Pop into a historic caffè to break up your outdoor sightseeing amid authentic vintage settings with a warming beverage. Try Café dell’Ussero in Pisa or Caffè dei Costanti in Arezzo (bonus, the latter was a filming location for La Vita è Bella).
As Christmas approaches, every hamlet, town, and city hosts its own festive market offering plenty of Christmas cheer in their respective piazzas (plazas or square). Whatever town or city you happen to be in, wander the numerous stalls for the perfect gift or souvenir and as Tuscany is a region known for its food, sample local specialties like brigidini, befanini, and copate senesi to name a few. Piazza del Campo in Siena hosts the Mercato del Campo one of the region’s largest markets (dating back to the Middle Ages) with over 100 stalls selling crafts and the best local eats and wine. Keep an eye out too for the live nativity scenes (or presepi) throughout the region.

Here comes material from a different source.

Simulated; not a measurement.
{"formula": "Gd3Ga5O12", "space_group": "Ia-3d", "property": "the elastic constants, and the bulk, shear and Young's moduli", "method": {"name": "small strains, starting from the crystal as relaxed in revPBE", "program": "our DFT code", "run_in": "revPBE", "as_run": ["Our DFT code strained the relaxed crystal, in revPBE."], "in_general": "The cell is strained slightly along each independent direction, its atoms are relaxed, and the elastic constants are read from the stresses, in the ground state's own method and magnetic order. The moduli are Hill's means for a dense polycrystal at 0 K. They say how a perfect crystal gives at first, and nothing of when it yields or breaks. Our DFT code, VASP or ABINIT gives the forces and stresses, and our own scripts fit the constants to them. Outside our DFT code they also relax the atoms, and they correct VASP's stress for its cutoff."}, "notes": ["Our DFT code strained the relaxed crystal, in revPBE."], "values": {"bulk_modulus_in_GPa": 141, "shear_modulus_in_GPa": 74, "Young's_modulus_in_GPa": 188}, "structure": {"cell": {"a": 12.596}, "sites": [["Gd", "24c", 0.125, 0, 0.25], ["Ga", "16a", 0, 0, 0], ["Ga", "24d", 0.375, 0, 0.25], ["O", "96h", 0.0276, 0.0537, 0.6501]], "relaxed_in": "revPBE", "starting_structure": "a measured one from the Crystallography Open Database"}, "notes_on_the_results": {"notes": ["Elastic constants in GPa (atoms relaxed under strains of about 1%, averaged over magnetic domains): C₁₁ = 231, C₁₂ = 95.7, C₄₄ = 78.0.", "A polycrystal, by Hill's mean: bulk modulus 141 GPa, shear modulus 73.6 GPa, Young's modulus 188 GPa, Poisson's ratio 0.28."]}, "run_times": {"this_calculation": ["Our DFT code, revPBE relaxation in a fixed cell for the elastic constants, 5 runs (80 atoms, 3×3×3 k-mesh, spin-polarised): from 6.3 min (3 steps) to 23 min (5 steps) on 16 vCPUs, summing to 84 min."]}}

Toward the end of December, the focus shifts away from Christmas and to New Year's celebrations. Most towns across the region, like Pisa, Siena, Cortona, Livorno, and Arezzo ring in the New Year with live musical performances, theater, medieval re-enactments, and fireworks. If you plan on dining out, book in advance and prepare to be served a traditional meal of cotechino or zampone and lentils for good luck.
Events in December
Feast of the Immaculate Conception. Italians celebrate the immaculate conception of the Virgin Mary each year on December 8. Of course, this is a national holiday, which means all public offices are closed and many businesses as well. Special masses are held in churches and
La Fiaccole della Notte di Natale. The town of Abbadia San Salvadore continues the 1000-year old tradition of bonfires and torch-lit parades throughout the town to honor Christ’s birth every December 24.
Christmas Eve & Christmas Day. The 24 and 25 of December are celebrated in much the same way as they are in many English-speaking countries, with Italians spending time with their families. Although businesses and offices are closed for this national holiday, it's actually a relatively low-key affair. That's because the main Christmas holiday in Italy is Epiphany, which is celebrated on January 6 and signifies the end of Italy's 12 days of Christmas.
St. Stefano’s Day. December 26 marks a national holiday honoring the martyrdom of St. Stephen and sees people heading out of the home to celebrate with their friends and families. Expect country-wide closures.